I have just posted this, questioning the play test:
very well put, I've noticed the same when I used to rotate my 3 pro level horns. each one had different notes that were out just a bit and it took about a week for my ears and chops to acclimate to the new horn I would rotate. I would play each horn about 3-4 months before rotating to the next horn and there would always be an adjustment period. I would notice that when someone else would play my horn they might mention that certain notes might be off but sinceI had been playing the horn for awhile I had no problem [my ear and chops were in sync]. I'm an old retired guy now so I only play one horn on a regular basis and I have no issues.
I hear you Ivan
this is a little off topic but
Have noticed that when tuning in a Brass band a lot of time is wasted in tuning.
Mainly for the younger players in the band. It seems to me that a lot of the younger ones or inexperienced will tense up somewhat and play sharp resulting in having the main tuning slide out way to far.
I really think that the tuning slide should be of the same make and model instruments should be roughly the same and let your ear and chops do the work. If this doesn't work then some adjustment might be needed,Have seen some players with there tuning slide pulled out 3" or more sitting next to a player with the same instrument brand and model.
This is mainly in younger bands (players) and lower grade community bands.
I know that there is the exception but not usual. I try and leave the tuning slide as is in all playing unless its blatantly way out of tune.
Last thing.... if one doesn't do the regular practice that is required in have a sable set of chops then all the above is a waste of time.

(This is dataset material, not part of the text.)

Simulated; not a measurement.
{"material": "GaN, as a (0001) film at +1% biaxial strain", "series": ["Wurtzites, in a cell of 48 formula units, as a film at +1% strain: the host changes", "GaN, in a cell of 48 formula units, as a film: the strain changes"], "method": "Plane-wave PAW DFT in our DFT code, with static nuclei, in a neutral periodic cell of 48 formula units, Ga48N48. Structures were searched with the learned potential PET-MAD, which also proposed the steps, and relaxed on r²SCAN+rVV10's forces at the k-point (¼, ¼, ¼). Values in r²SCAN, PBEsol and LDA are each relaxed again in that functional, on its own lattice, and HSE06's are single points on the r²SCAN+rVV10 structures. Energies, gaps and charges are taken on four k-points that include Γ, after a search for lower electronic states, which also tries spin in the main method, and in the others if the gap is narrow. A gap is between the last filled and the first empty level there, a defect's included. The smooth cutoff is centred at 570 eV, or 510 eV in HSE06. The film is a bulk cell with no surfaces, whose plane is held at this strain from the same composition's stress-free wurtzite phase (positive is tensile). Its height is free. The RPA (with screening to 400 eV) and G₀W₀ are single points on r²SCAN's orbitals, with the r²SCAN+rVV10 structures folded back to their small cells (8×8×5 k-points for 4 atoms). Coordinations are Hoppe's effective ones, with their weighted bond lengths. The layered structure is the wurtzite's own cell, relaxed with each column's mean buckling held at zero, so it needn't be a minimum. Two cells' levels are lined up by the mean electrostatic potential at their N atoms. There is no vibrational, surface or interface energy.", "known_errors": ["The checks against measurements give mean differences, for r²SCAN+rVV10 unless another method is named. Our marks were set beforehand. A value's is in brackets, and changes between compositions or stresses have to be within 50% of their size, with 80% going the right way.", "The lattice constant a, against AlScN and GaScN films: 0.8% off on 13 values (mark 1%); the changes are 31% off; 9 of 9 go the right way. This met our marks.", "The ratio c/a, against AlScN, AlBN, GaScN and ZnMgO films: 0.9% off on 20 values (mark 1.5%); the changes are 33% off; 12 of 12 go the right way. This met our marks.", "The HSE06 gap, against AlScN, AlBN, AlYN and ZnMgO films: 12% off on 13 values (mark 10%); the changes are 39% off; 7 of 8 go the right way. This missed our marks.", "The dopant's share past which rock salt is lower than wurtzite, against where it first appears in films: 33% off on 4 values (mark 25%). This missed our marks. It's 49% against 35 to 40% in AlScN, 37% against 58% in ZnMgO, and 19% against 30% in AlCrN.", "Other dopants weren't checked, nor the effects of vacancies or strain.", "VASP's r²SCAN+rVV10 differs by 1% on 7 energies (of 339 meV per formula unit on average).", "In undoped crystals, on 33 energies (of 350 meV per formula unit on average), the differences from the RPA are 3% for r²SCAN+rVV10, 5% for r²SCAN, 9% for PBEsol, 6% for LDA and 4% for HSE06.", "A doped cell's stress-free phases are searched twice, the second time harder. In 48 random cases, whole runs with one of those searches each ended over 2 meV per formula unit apart in 9 of 158 phases, and their energies between phases differed by 0.4% on average, and 62 meV per formula unit at most. So a lower form may remain.", "Another quasi-random arrangement of the dopants changed 36 energies between phases by 5% on average, and 27 meV per formula unit at most."], "energy_over_the_wurtzite_phase_meV_per_formula_unit": {"layered hexagonal (held flat)": {"r²SCAN+rVV10": 534.7, "r²SCAN": 530.5, "PBEsol": 509.9, "LDA": 534.3, "HSE06": 536.4, "RPA@r²SCAN": 544.1, "methods_agree_on_the_sign": "yes"}}, "lowest_of_these": {"r²SCAN+rVV10": "wurtzite", "r²SCAN": "wurtzite", "PBEsol": "wurtzite", "LDA": "wurtzite", "HSE06": "wurtzite", "RPA@r²SCAN": "wurtzite"}, "changes": {"from": "GaN, as a (0001) film at 0% biaxial strain", "the layered hexagonal (held flat) phase's energy over the wurtzite phase's, in meV per formula unit": {"r²SCAN+rVV10": -51.6, "r²SCAN": -46.8, "PBEsol": -49.1, "LDA": -53.1, "HSE06": -47.7, "RPA@r²SCAN": -53.6, "methods_agree_on_the_sign": "yes"}, "the wurtzite phase's gap, in eV": {"r²SCAN+rVV10": -0.11, "r²SCAN": -0.1, "PBEsol": -0.1, "LDA": -0.09, "HSE06": -0.11, "G₀W₀@r²SCAN": -0.14, "methods_agree_on_the_sign": "yes"}, "the wurtzite phase's last filled and first empty levels, in eV": {"HSE06": [0.03, -0.09]}}, "phases": {"wurtzite": {"search": "PET-MAD relaxed 1 start, of which 1 kept this phase, and r²SCAN+rVV10 refined 1.", "r²SCAN+rVV10": {"a_A": 3.209, "c_A": 5.149, "c_over_a": 1.605, "mean_u": 0.3792, "least_and_most_buckling_of_a_column_A": [0.62, 0.62], "volume_per_cation_site_A3": 22.95, "by_element": {"Ga": {"coordination": 4.0, "bond_A": 1.954, "bader_charge_e": 1.67}, "N": {"coordination": 4.0, "bond_A": 1.954, "bader_charge_e": -1.67}}, "mean_stress_in_the_plane_GPa": 4.3}, "r²SCAN": {"a_A": 3.216, "c_A": 5.16}, "PBEsol": {"a_A": 3.214, "c_A": 5.161}, "LDA": {"a_A": 3.184, "c_A": 5.116}, "gap_eV": {"r²SCAN+rVV10": 2.26, "r²SCAN": 2.26, "PBEsol": 1.79, "LDA": 2.04, "HSE06": 3.15, "G₀W₀@r²SCAN": 3.46}}, "layered hexagonal (held flat)": {"r²SCAN+rVV10": {"a_A": 3.209, "c_A": 4.949, "c_over_a": 1.542, "mean_u": 0.5, "least_and_most_buckling_of_a_column_A": [0.0, 0.0], "volume_per_cation_site_A3": 22.06, "by_element": {"Ga": {"coordination": 3.1, "bond_A": 1.857, "bader_charge_e": 1.71}, "N": {"coordination": 3.1, "bond_A": 1.857, "bader_charge_e": -1.71}}, "mean_stress_in_the_plane_GPa": -13.8}, "r²SCAN": {"a_A": 3.216, "c_A": 5.002}, "PBEsol": {"a_A": 3.214, "c_A": 4.968}, "LDA": {"a_A": 3.184, "c_A": 4.913}, "gap_eV": {"r²SCAN+rVV10": 2.26, "r²SCAN": 2.21, "PBEsol": 1.75, "LDA": 2.04, "HSE06": 3.11}, "last_filled_and_first_empty_levels'_shifts_from_the_wurtzite_phase_eV": {"HSE06": [0.33, 0.29]}}}, "r²SCAN+rVV10_structure_of_the_wurtzite_phase": {"cell_A": [[9.626, 0.0, 0.0], [0.0, 11.115, 0.0], [0.0, 0.0, 10.299]], "fractional_positions": {"Ga": "0.0000 0.0000 0.0000; 0.1667 0.2500 0.0000; 0.0000 0.1667 0.2500; 0.1666 0.4167 0.2500; 0.0000 0.0000 0.5000; 0.1667 0.2500 0.5000; 0.0000 0.1667 0.7500; 0.1666 0.4167 0.7500; 0.0000 0.5000 0.0000; 0.1667 0.7500 0.0000; 0.0000 0.6667 0.2500; 0.1666 0.9167 0.2500; 0.0000 0.5000 0.5000; 0.1667 0.7500 0.5000; 0.0000 0.6667 0.7500; 0.1666 0.9167 0.7500; 0.3334 0.0000 0.0000; 0.5000 0.2500 0.0000; 0.3333 0.1667 0.2500; 0.5000 0.4167 0.2500; 0.3334 0.0000 0.5000; 0.5000 0.2500 0.5000; 0.3333 0.1667 0.7500; 0.5000 0.4167 0.7500; 0.3334 0.5000 0.0000; 0.5000 0.7500 0.0000; 0.3333 0.6667 0.2500; 0.5000 0.9167 0.2500; 0.3334 0.5000 0.5000; 0.5000 0.7500 0.5000; 0.3333 0.6667 0.7500; 0.5000 0.9167 0.7500; 0.6667 0.0000 0.0000; 0.8334 0.2500 0.0000; 0.6666 0.1667 0.2500; 0.8333 0.4167 0.2500; 0.6667 0.0000 0.5000; 0.8334 0.2500 0.5000; 0.6666 0.1667 0.7500; 0.8333 0.4167 0.7500; 0.6667 0.5000 0.0000; 0.8334 0.7500 0.0000; 0.6666 0.6667 0.2500; 0.8333 0.9167 0.2500; 0.6667 0.5000 0.5000; 0.8334 0.7500 0.5000; 0.6666 0.6667 0.7500; 0.8333 0.9167 0.7500", "N": "0.0000 0.0000 0.1896; 0.1667 0.2500 0.1896; 0.0000 0.1666 0.4396; 0.1666 0.4167 0.4396; 0.0000 0.0000 0.6896; 0.1667 0.2500 0.6896; 0.0000 0.1666 0.9396; 0.1666 0.4167 0.9396; 0.0000 0.5000 0.1896; 0.1667 0.7500 0.1896; 0.0000 0.6666 0.4396; 0.1666 0.9166 0.4396; 0.0000 0.5000 0.6896; 0.1667 0.7500 0.6896; 0.9999 0.6666 0.9396; 0.1666 0.9167 0.9396; 0.3333 0.0000 0.1896; 0.5000 0.2500 0.1896; 0.3333 0.1667 0.4396; 0.5000 0.4167 0.4396; 0.3333 0.0000 0.6896; 0.5000 0.2500 0.6896; 0.3333 0.1667 0.9396; 0.5000 0.4167 0.9396; 0.3333 0.5000 0.1896; 0.5000 0.7500 0.1896; 0.3333 0.6667 0.4396; 0.5000 0.9167 0.4396; 0.3333 0.5000 0.6896; 0.5000 0.7500 0.6896; 0.3333 0.6667 0.9396; 0.5000 0.9167 0.9396; 0.6667 0.0000 0.1896; 0.8333 0.2500 0.1896; 0.6666 0.1667 0.4396; 0.8333 0.4166 0.4396; 0.6667 0.0000 0.6896; 0.8334 0.2500 0.6896; 0.6666 0.1667 0.9396; 0.8333 0.4166 0.9396; 0.6667 0.5000 0.1896; 0.8333 0.7500 0.1896; 0.6666 0.6667 0.4396; 0.8333 0.9166 0.4396; 0.6667 0.5000 0.6896; 0.8333 0.7500 0.6896; 0.6666 0.6667 0.9396; 0.8333 0.9166 0.9396"}}, "run_times": ["one phase's search with PET-MAD, and its r²SCAN+rVV10 relaxations in our DFT code (96 atoms): 48 s on 4 vCPUs (AMD EPYC).", "one phase's r²SCAN+rVV10 relaxations in our DFT code as a clamped film, with starts and steps from PET-MAD (96 atoms): 51 s on 4 vCPUs (AMD EPYC).", "one route's r²SCAN+rVV10 relaxations and elastic bands in our DFT code, with starts and steps from PET-MAD (96 atoms): 641 s on 4 vCPUs (AMD EPYC).", "r²SCAN+rVV10 single points in our DFT code, with a search for lower electronic states and Bader charges (96 atoms): 249 s on 8 vCPUs (AMD EPYC).", "the phases, bands and saddle relaxed again in r²SCAN, in our DFT code, with steps from PET-MAD (96 atoms): 638 s on 4 vCPUs (AMD EPYC).", "r²SCAN single points in our DFT code, with a search for lower electronic states (96 atoms): 56 s on 8 vCPUs (AMD EPYC).", "the phases, bands and saddle relaxed again in PBEsol, in our DFT code, with steps from PET-MAD (96 atoms): 441 s on 4 vCPUs (AMD EPYC).", "PBEsol single points in our DFT code, with a search for lower electronic states (96 atoms): 48 s on 8 vCPUs (AMD EPYC).", "the phases, bands and saddle relaxed again in LDA, in our DFT code, with steps from PET-MAD (96 atoms): 285 s on 4 vCPUs (AMD EPYC).", "LDA single points in our DFT code, with a search for lower electronic states (96 atoms): 46 s on 8 vCPUs (AMD EPYC).", "HSE06 single points in our DFT code, with a search for lower electronic states (96 atoms): 31 s on one H200.", "single point with r²SCAN, then the RPA, in our DFT code, 3 runs (4 atoms): 14 to 19 s each on one H200.", "single point with r²SCAN, then GW, in our DFT code (4 atoms): 11 s on one H200."]}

Other than I am completely nuts, this is one reason I stick with Buescher horns of a certain age. They all have more or less the same intonation and wide slotting, and that's what I learned to play on. Other horns built to a different intonation philosophy are just too weird for me and life is too short to play horns you don't agree with.
I totally agree; I wrote about this in an earlier blog
So agree Ivan... By the way... I was told by Professor Brookshire that from a reading he quoted, the F (Concert Eb) is the best note from which to tune the trumpet. In so doing, all other notes will be relatively in tune. Have you heard of this?
I've heard of this as well. You tune the lower F, then high F then D in between.
I have always found tuning hard, whether on French horn or trumpet, because it's hard not to correct with the lips. It's hard to play "neutral" when you can hear that you're out of tune. It's not like stringed instruments where you're either in tune or out of tune, using open strings.
That's because playing a "tuning note" at your director is pretty much useless. I do that, the director says "sharp", so I look at the tuning slide and play less sharp. When I move the slide? After listening to some pieces and too many notes are out of tune with the ensemble.
I find that ,well iv'e begun too notice that the first few minutes of practice i'm a little sharp but after i get the horn and chops warmed well i seem to drop right into tune ? well as much as i ever get in tune?
Different times i've tried sliding the tuning slide out about 1/2 inch which helps until i start to go sorta flat ,i'm not sure i have a great ear although when i first learned trumpet we had one of those black boxes that had the funky window in it ,every one had to take a turn in front of that thing about every other week , so i dunno if i developed an ear from that or just had it because i listen to a lot of music, but after a few notes even of a new solo,song i can tell if i'm off somewhere,maybe my next purchase should be one of those tuning harp thingy's.